## TASK BRIEF
According to the review of the volume on Buddhism in the Sung, which university hosted the conference that the book grew out of, and in what month and year?

## TEXT BLOCK
---

This is volume 13 of the Kuroda Institute's excellent Studies in East Asian Buddhism series. The present volume grew out of the conference "Buddhism in the Sung," hosted by the University of Illinois in April 1996. Peter Gregory, in his fine introduction, "The Vitality of Buddhism in the Sung," clearly outlines the major interests of the essays in this volume. The title of his own essay is indicative of the rejection of the idea that Buddhism entered a period of decline during the Sung dynasty (960-1279 C.E.). The other essays, by noted scholars, amply reveal "the vitality of Buddhism in the Sung as well as its embeddedness in the social and intellectual life of the time" (p. 2). T'ien-t'ai, the other major Buddhist school, for example, "virtually recreated itself in the Sung" (p. 5). "Proponents of T'ien-t'ai and Ch'an were not only involved in lively dialogue among themselves but were also engaged in complex interactions with Sung society at large. These interactions were seen as being mutually beneficial and the forms that they took were basically transactional, although what was understood as being transacted varied according to the circumstance and the people involved. The different forms these interactions took reveal the variety of ways in which Buddhism had become a part of Chinese culture" (p. 11). Gregory concludes his introduction by saying that the study of Buddhism in the Sung affords an important opportunity to integrate the study of Buddhism in China more fully within Chinese studies as a whole: "The study of Chinese Buddhism has long suffered from a twofold disciplinary isolation. On the one hand, it is often marginalized within Buddhist studies, which still tends to focus on Indian Buddhism as normative for the field. On the other hand, it is often ignored or given short shrift by scholars working in Chinese social and intellectual history" (p. 19).

---

## PROVIDED MATERIAL

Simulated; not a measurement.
{"formula": "Cu6Zn5Ge", "space_group": "P2/m", "property": "plasma frequency and Fermi velocity", "method": {"name": "r²SCAN", "program": "The DFT code and BoltzTraP2 26.3.1", "known_error": "In our tests on 28 metals, its plasma frequencies missed the measured ones by 13% in the median and were mostly too high, most of all in the magnets Fe and FeSn, at 1.7 and 2.6 times the measured."}, "notes": ["BoltzTraP2 interpolated the bands from 7824 irreducible k-points. The sums over the Fermi surface are at 300 K, without spin–orbit coupling. The plasma frequency is Drude's, unscreened. All electrons are taken to have one mean free path λ, which isn't calculated. Correlations that make electrons heavier are left out."], "structure": {"cell": {"a": 4.369, "b": 5.472, "c": 6.569, "beta": 104.78}, "sites": [["Cu", "2i", 0, 0.2488, 0], ["Cu", "4o", 0.253, 0.2476, 0.6697], ["Zn", "1d", 0.5, 0, 0], ["Zn", "2m", 0.2401, 0, 0.3369], ["Zn", "2n", 0.2419, 0.5, 0.343], ["Ge", "1e", 0.5, 0.5, 0]], "relaxed_in": "r²SCAN", "starting_structure": "a calculated one from the Alexandria database"}, "values": {"plasma_frequency_eV": 7.08, "rms_fermi_velocity_1e5_m_per_s": 10.0, "resistivity_times_mean_free_path_1e-16_ohm_m2": 10.4, "lowest_plasma_frequency_eV": 6.97, "highest_plasma_frequency_eV": 7.3, "resistivity_times_mean_free_path_along_best_axis_1e-16_ohm_m2": 9.58, "resistivity_times_mean_free_path_along_worst_axis_1e-16_ohm_m2": 11.1}, "ground_state": {"method": "r²SCAN", "program": "dft", "energy_above_hull_meV_per_atom": 44, "magnetic_order": "none"}, "notes_on_the_results": {"notes": ["The plasma frequency is 7.30 eV at 6° from the normal to the bc plane and 6.97 across that direction, with a root mean square of 7.08. On their own k-mesh, these sums have 0.24 states per eV and atom at the Fermi level.", "The resistivity times λ is 9.58 × 10⁻¹⁶ Ω m² along a, 10.6 along b and 11.1 normal to the ab plane, with a harmonic mean of 10.4."]}, "run_times": {"this_property": ["r²SCAN single point with band energies, 19 runs (12 atoms, 324 k-points): from 16 s (bands at 158 k-points) to 47 s (bands at 938 k-points) on 16 vCPUs (AMD EPYC), summing to 9.0 min.", "BoltzTraP2, band interpolation and Boltzmann transport, 4 runs (12 atoms, 6 bands): from 12 s (158 irreducible k-points) to 56 s (2,814 irreducible k-points) on 4 vCPUs (AMD EPYC), summing to 95 s.", "BoltzTraP2, band interpolation and Boltzmann transport (12 atoms, 6 bands, 7,824 irreducible k-points): 4.1 min on 32 vCPUs (AMD EPYC).", "Together these used 4.7 vCPU-hours."]}}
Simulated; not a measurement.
{"formula": "Y3Sc2", "space_group": "R-3m", "property": "altermagnetism and spin splitting", "method": {"name": "r²SCAN", "program": "dft", "known_error": "Its classing of a given order agreed with a second analysis for all 137 antiferromagnets in our tests, so it is as sure as the calculated order and structure."}, "notes": ["The remaining notes are on the crystal's structure and ground state.", "A non-collinear magnetic order, of which none was calculated, may be lower.", "r²SCAN can give a metal moments that are too large, or that the real one lacks, and can choose the wrong order."], "caution": "The crystal's structure or ground state is in some doubt; see the notes after the results.", "structure": {"cell": {"a": 3.502, "c": 42.703}, "sites": [["Y", "3a", 0, 0, 0], ["Y", "6c", 0, 0, 0.2021], ["Sc", "6c", 0, 0, 0.3991]], "relaxed_in": "r²SCAN", "starting_structure": "a calculated one from the Alexandria database"}, "values": {"is_altermagnet": false, "largest_spin_moment_within_a_sphere_μB": 0.73}, "ground_state": {"method": "r²SCAN", "program": "dft", "energy_above_hull_meV_per_atom": 88, "magnetic_order": "antiferromagnetic"}, "notes_on_the_results": {"notes": ["In the calculated order, spins are parallel out to 3.50 Å, and opposed in all of the Sc–Sc pairs at 5.97 Å and in none at 6.07 Å. The real crystal's pattern can be another.", "It isn't an altermagnet, since a translation takes one spin's atoms to the other's, which makes the two spins' bands the same at every k-point. None of the orders that were searched is one.", "The remaining notes are on the crystal's structure and ground state.", "Another structure of this formula, one from Alexandria in space group C2/c, lies 49 meV per atom below the crystal."]}}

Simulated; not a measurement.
{"formula": "PtSbTe4", "space_group": "P2/m", "property": "one free layer's structure and bands, and the energy to peel it off the crystal", "method": {"name": "r²SCAN+rVV10", "program": "dft", "known_error": "In our tests its exfoliation energies lay within the wide scatter of measurements for three crystals and 35% under the one measurement for a fourth, and of gapless layers only graphene has been compared, whose work function it put 0.3 eV too low."}, "notes": ["Energies are for each Å² that the layer has in the crystal.", "The layer's values leave out spin–orbit coupling.", "The shortest contact between the crystal's layers is Te–Te.", "The layer was relaxed with about 14 Å of vacuum between its images, keeping its symmetry, and wasn't tested for distortions or unstable vibrations. Its cell is converged to about 0.3% by its stress, with any steps made between relaxations in fixed cells.", "The space group and the ground state are the bulk crystal's, as are the sizes of the errors in the later notes, though their warnings about the method hold for the layer too."], "values": {"exfoliation_energy_meV_per_Å2": 23.5, "exfoliation_energy_meV_per_atom": 116, "layer_band_gap_eV": 0.0, "layer_states_at_fermi_level_per_eV_per_atom": 0.37, "layer_work_function_eV": 4.73, "layer_magnetic_order": "none", "layer_thickness_between_outermost_nuclei_Å": 3.4, "layer_strain_when_freed_percent": {"least": -4.2, "greatest": -2.0}, "layer_spacing_in_the_crystal_Å": 5.77, "shortest_contact_between_layers_Å": 3.4}, "structure": {"free_layer": {"layer_group_in_its_standard_setting": "p2/m11", "cell": {"a": 4.024, "b": 6.875, "gamma": 90.0}, "columns": ["element", "x", "y", "height_Å"], "atoms": [["Pt", 0.0, 0.0, 0.0], ["Sb", 0.5, 0.5, 0.0], ["Te", 0.0, 0.3051, -1.7], ["Te", 0.5, 0.8641, -1.551], ["Te", 0.5, 0.1359, 1.551], ["Te", 0.0, 0.6949, 1.7]], "relaxed_in": "r²SCAN+rVV10"}, "bulk_crystal": {"cell": {"a": 5.769, "b": 4.106, "c": 7.177, "beta": 90.77}, "sites": [["Pt", "1a", 0, 0, 0], ["Sb", "1f", 0, 0.5, 0.5], ["Te", "2m", 0.2904, 0, 0.3076], ["Te", "2n", 0.2565, 0.5, 0.8644]], "relaxed_in": "r²SCAN+rVV10", "starting_structure": "a calculated one from the Alexandria database"}}, "ground_state": {"method": "r²SCAN+rVV10", "program": "dft", "energy_above_hull_meV_per_atom": 59, "magnetic_order": "none"}, "run_times": {"this_property": ["r²SCAN+rVV10 single point, 11 runs (6 atoms): from 13 s to 32 s (both of those: 1,344 k-points) on 16 vCPUs (AMD EPYC), summing to 3.9 min.", "r²SCAN+rVV10 single point, 2 runs (6 atoms, 112 k-points, cell with vacuum): 27 to 29 s each on 4 vCPUs (AMD EPYC).", "r²SCAN+rVV10 relaxation in a fixed cell, 6 runs (6 atoms, 112 k-points, cell with vacuum): from 13 s to 15 s (both of those: 4 steps) on 16 vCPUs (AMD EPYC), summing to 86 s.", "r²SCAN+rVV10 single point with band energies (6 atoms, 112 k-points, bands at 148 k-points, cell with vacuum): 14 s on 16 vCPUs (AMD EPYC).", "Together these used 92 vCPU-minutes."]}}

---

## ANSWER SPACE
The University of Illinois, in April 1996.